Saturday, June 30, 2018

They Dreamed Of Trees




                                            An original acrylics painting, on gesso primed, wood panel
                                            10 X 18", unframed
                                            $300.00, - ( plus $30.00, pack and ship )

                                                               ( click on image to enlarge )
                       
             

     Several of my recent posts on this blog, have discussed some of the issues we are
facing, with the changes in our weather patterns, here in the middle of the country.
These problems are undoubtedly going to intensify, as global warming continues our
glacial meltdown.  The experts have warned us, that the frequency and intensity of
our weather extremes, are only going to increase, and the evidence becomes more
easy for us to see and feel, with every new weather-related disaster.  Our descendants
may have to live on a planet that we would not be able to recognize, if there is still
a planet then, where life is possible for them.

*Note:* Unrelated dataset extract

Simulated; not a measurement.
{"formula": "Y6Ni2Bi", "space_group": "Immm", "property": "Bader charges", "method": {"name": "r²SCAN, with Bader's analysis of the density", "program": "our DFT code", "known_error": "In our tests on over 100 crystals, our DFT code's and VASP's mean charges of an element differed by 0.01 e in the median, and by about 0.3 e at most, in perchlorates, where our DFT code's match a calculation with all the electrons."}, "notes": ["Sites are numbered by element in the order of the structure's list, and are given only where an element's atoms differ by 0.05 e or more.", "A Bader charge is not an oxidation state: in a salt it's usually smaller, and in an alloy it also counts how the atoms share the space.", "Our own script averages the atoms' charges, and gives any maximum of the density on a bond between two like atoms of a non-metal or metalloid to those atoms.", "Electrons between the atoms, as in an electride, count as an atom's unless the density has a maximum there.", "The values leave out spin–orbit coupling."], "structure": {"cell": {"a": 9.374, "b": 9.989, "c": 10.176}, "sites": [["Y", "8l", 0, 0.2868, 0.2208], ["Y", "8m", 0.1908, 0, 0.1739], ["Y", "8n", 0.3002, 0.3203, 0], ["Ni", "4g", 0, 0.1353, 0], ["Ni", "4i", 0, 0, 0.3747], ["Bi", "2b", 0, 0.5, 0.5], ["Bi", "2d", 0.5, 0, 0.5]], "relaxed_in": "r²SCAN", "starting_structure": "a calculated one from the Alexandria database"}, "values": {"mean_charges_e": {"Y": 1.08, "Ni": -2.2, "Bi": -2.09}, "charges_of_unlike_sites_e": {"Y1": 0.75, "Y2": 1.24, "Y3": 1.25, "Ni1": -2.09, "Ni2": -2.32}, "mean_basin_volumes_Å3": {"Y": 22.4, "Ni": 28.5, "Bi": 46.8}}, "ground_state": {"method": "r²SCAN", "program": "our DFT code", "energy_above_hull_meV_per_atom": 58, "magnetic_order": "none"}, "run_times": {"this_property": ["Our DFT code, r²SCAN single point with Bader charges (18 atoms, 192 k-points): 50 s on 16 vCPUs (Intel Xeon)."]}}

     That thought is a reminder of some of the physical and psychological difficulties
which the early pioneers faced, when they first arrived on the treeless prairies of
the western territories.  Those early settlers had no woodlands to provide lumber
for them to use to build houses, or wood to burn for fuel.  So, they had to build their
shelters from the very earth itself, making sod-houses or even burrowing into hill-sides
to escape the winter's blasts, while burning buffalo chips for their fuel.  And then, in
the blistering days of summer heat-waves, such as the one we are experiencing now,
they were faced with that vast, wide-open panorama of the cloudless sky, without
a tree in sight, to offer them life-giving shade.

     This painting is based on another example of settlers using what they could find
as building materials.  Perched on the rise of that prairie hill, is an old school-house
built of stone.  There is a portion of the tall-grass prairie lands, called the Flint Hills,
which was never plowed because of the stone content of the soil, so the native
prairie survived as ranch-lands, and early ranch-houses were sometimes built of
stone as well.

    The days are long gone, when school boys rode their horses to the old school,
but perhaps the prairie winds still echo with the sound of the old school bell.
.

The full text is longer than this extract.